Sir Ranulph Fiennes:
Mounting the Transglobe Expedition was quite hard. The very fact that it took seven years of full-time work - me, my wife and our group - means that it must have been hard, because we didn't want it to take seven years! Before we left we'd got 1,900 sponsors. If you tot it up, there was £29 million-worth of equipment necessary to do that journey, and it's never been done since - or before.

Question:
What does it feel like to stand at the North Pole?

Sir Ranulph Fiennes:
Nowadays it's a tourist destination, like Mount Everest, so nobody need ask the question; they can go and do it. But back in the 1970s a couple of us became the first humans to reach both Poles. The second Pole we got to was the North Pole, and we felt very happy when we got there - apart from the fact that the journey wasn't completed, because we still had to cross the ice from the North Pole down to Greenland and back to the start point at Greenwich!

Question:
What's the most scared you've ever been?

Sir Ranulph Fiennes:
I think in south Oman, (Dhofar), in the 1960s, when I realised that we (being me and about 19 Arab soldiers) were cut off by the Communists in a place called Wadi Nahiz. There were no other members of the Sultan's army, and there were about 700 armed Marxist terrorists in that area. We weren't in radio contact with anybody. There were no helicopters or vehicles. It was at dawn that we realised the situation we were in. Our only friend was night, darkness. It was a very frightening day.

Question:
How do you deal with fear?

Sir Ranulph Fiennes:
You try hard to think of the particulars. Whatever it is you are frightened of, you think, 'Well, I'm frightened of such and such happening; I must try to find a way of stopping it happening if I possibly can.' Then when you think you might have found a way, you work out in meticulous detail how you're going to carry it through. The process of thinking all about it helps. If you feel frightened because you've fallen off a mountain, then of course you can't do that, because there's not really very much you can do to stop yourself hitting the ground. That sort of fear, particularly if it's a long drop, is not one that I'd like to run into.

Question:
What do you do for fun?

Sir Ranulph Fiennes:
I do endurance races - things like the Eco-challenge and even the smaller endurance races. There are quite a few of us who do them.
 
Question:
What is your advice for young people who want to become explorers?

Sir Ranulph Fiennes:
For a start, if they are in Europe, they could sign up with WEXAS and get Traveller magazine. Or they could pay the annual subscription to the Royal Geographic Society in London, which is very reasonable, in which case they would be able to get the advice of the Expeditions Advisory Centre. This has amazing computer data on expeditions that want an individual with a particular skill, like cooking, or photography, or communications - which is a frightening word, but it's really not too difficult setting up a radio. Certainly cooking and photography are things that anybody wanting to go on expeditions can quite easily get some experience at, and once they've got a bit of experience they can apply to an advert with honesty, saying that they are a cook or they are a photographer, and then get going.
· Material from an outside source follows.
8.369, -17.148], [-4.916, 4.359, -16.867], [-2.874, 1.257, -16.767], [-1.894, 5.761, -16.425], [1.023, 2.49, -15.284], [-0.067, 6.96, -14.214], [-4.51, 6.24, -14.541], [3.345, 4.582, -14.559], [-6.936, 3.973, -13.374], [-2.093, 4.48, -13.186], [1.036, 4.729, -13.235], [-0.244, 1.903, -12.577], [-5.958, 7.093, -11.867], [-3.19, 6.63, -10.936], [-0.014, 6.613, -11.008], [-6.274, 4.597, -10.184], [-2.113, 4.288, -10.099], [2.1, 4.75, -9.896], [-8.656, 4.262, -8.745], [-4.249, 4.42, -8.451], [0.051, 4.238, -8.371], [-4.352, 6.598, -6.956], [0.016, 2.011, -6.954], [-4.395, 2.162, -6.954], [-2.185, 2.185, -5.408], [-2.185, 6.555, -5.408], [2.185, 2.185, -5.408], [-2.185, 4.37, -3.863], [-6.555, 4.37, -3.863], [2.185, 4.37, -3.863], [-8.74, 4.37, -2.318], [0.0, 4.37, -2.318], [-4.37, 4.37, -2.318], [0.0, 2.185, -0.772], [-4.37, 2.185, -0.772], [-4.37, 6.555, -0.772], [-2.185, 6.555, 0.772], [-6.555, 6.555, 0.772], [-2.185, 2.185, 0.772], [-6.555, 4.37, 2.318], [2.185, 4.37, 2.318], [-2.185, 4.37, 2.318], [0.0, 4.37, 3.863], [-4.37, 4.37, 3.863], [0.0, 0.0, 3.863], [-4.37, 2.185, 5.408], [-4.37, 6.555, 5.408], [0.0, 2.185, 5.408], [-6.542, 6.547, 6.995], [-2.192, 2.139, 6.936], [-2.196, 6.523, 6.937], [2.248, 4.399, 8.54], [-6.568, 4.289, 8.5], [-2.106, 4.312, 8.553], [0.113, 0.277, 10.278], [-4.379, 4.089, 10.13], [0.083, 3.993, 10.253], [-2.067, 6.353, 11.015], [-5.065, 6.517, 11.165], [-2.387, 1.932, 11.152], [0.85, 2.324, 12.682], [-1.914, 4.184, 13.161], [-6.452, 3.862, 13.372], [-4.304, 5.965, 14.003], [2.663, 4.658, 13.72], [-1.509, 2.63, 15.679], [-0.487, 6.185, 15.059], [-7.95, 4.773, 15.732], [1.798, 3.637, 16.421], [-4.289, 6.52, 16.897], [-0.076, 2.143, 18.821], [-4.991, 7.592, 19.672], [-2.168, 4.792, 18.072], [0.942, 5.968, 18.689], [-5.814, 4.307, 18.27]]}}], "notes_on_the_results": {"notes": ["in cell 2 the two interfaces together are rich in the semiconductor's anions, as the search could choose among a face's endings and add atoms; a real contact with fewer to draw on could have another barrier", "the chemical potentials given are in the middle of the range that the two crystals allow; the search could add or remove atoms at those, as if from a reservoir, and the interface energy includes what that gained; had the two crystals been their only source, with pure elements left over, the same cells would give about −1.6 J/m², or less if those elements reacted in turn", "in all of its cells the two crystals have mixed, so the interface isn't abrupt: the barrier there is that of the mixed layer found, and not of the contact's own crystal and face, and the interface energy includes the heat of that reaction, as far as this thin cell and short search let it go", "the learned potential has this contact's own cell up to 4% from r²SCAN's, so its choice of cells, and the strain energy that the interface energy rests on, are less sure"]}, "run_times": ["structure search with the learned potential PET-MAD, 2 runs (76 to 121 atoms): 501 to 753 s each on 16 vCPUs (AMD EPYC).", "r²SCAN relaxation in our DFT code, 2 runs (76 to 121 atoms): 147 to 194 s each on 16 vCPUs (AMD EPYC).", "r²SCAN single point in our DFT code (121 atoms): 548 s on 16 vCPUs (AMD EPYC).", "r²SCAN single point in our DFT code (76 atoms): 104 s on 16 vCPUs (AMD EPYC)."]}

Once they've been on one expedition, they can use it in their CV to say that they've got experience. They need to put their foot in the water that way.

Question:
Where in the world is left to explore?

Sir Ranulph Fiennes:
The problem is knowing what people mean by the word 'explore'. I've done 32 years of expeditions, only one of which was as a true explorer, as opposed to what I call myself - an expedition leader. That was back in the 1970s, when we travelled across a vast area of Antarctica where no human being had ever been. We were the first people to see this huge area and indeed to map it. That is exploration.

The polar regions are left to explore. If you're trying to do expeditions to be first - like the first man on Mount Everest or, as we did in the 1990s, the first two people to cross the Antarctic continent without support - then you can't be involved with the Poles, because they've both been done, backwards and forwards, by somebody. They've been done by a female; about 12 years ago Ann Bancroft reached both Poles without support. You could try to be the youngest person to go to a Pole, or the oldest person. That's another way of doing it. That's if your field is priority of objective.

If you're a mountaineer, on the other hand, there are still a great number of very terrifying unclimbed places, most of them 'Communist' mountains which were barred to Western climbers for a long time. That's why they're still available.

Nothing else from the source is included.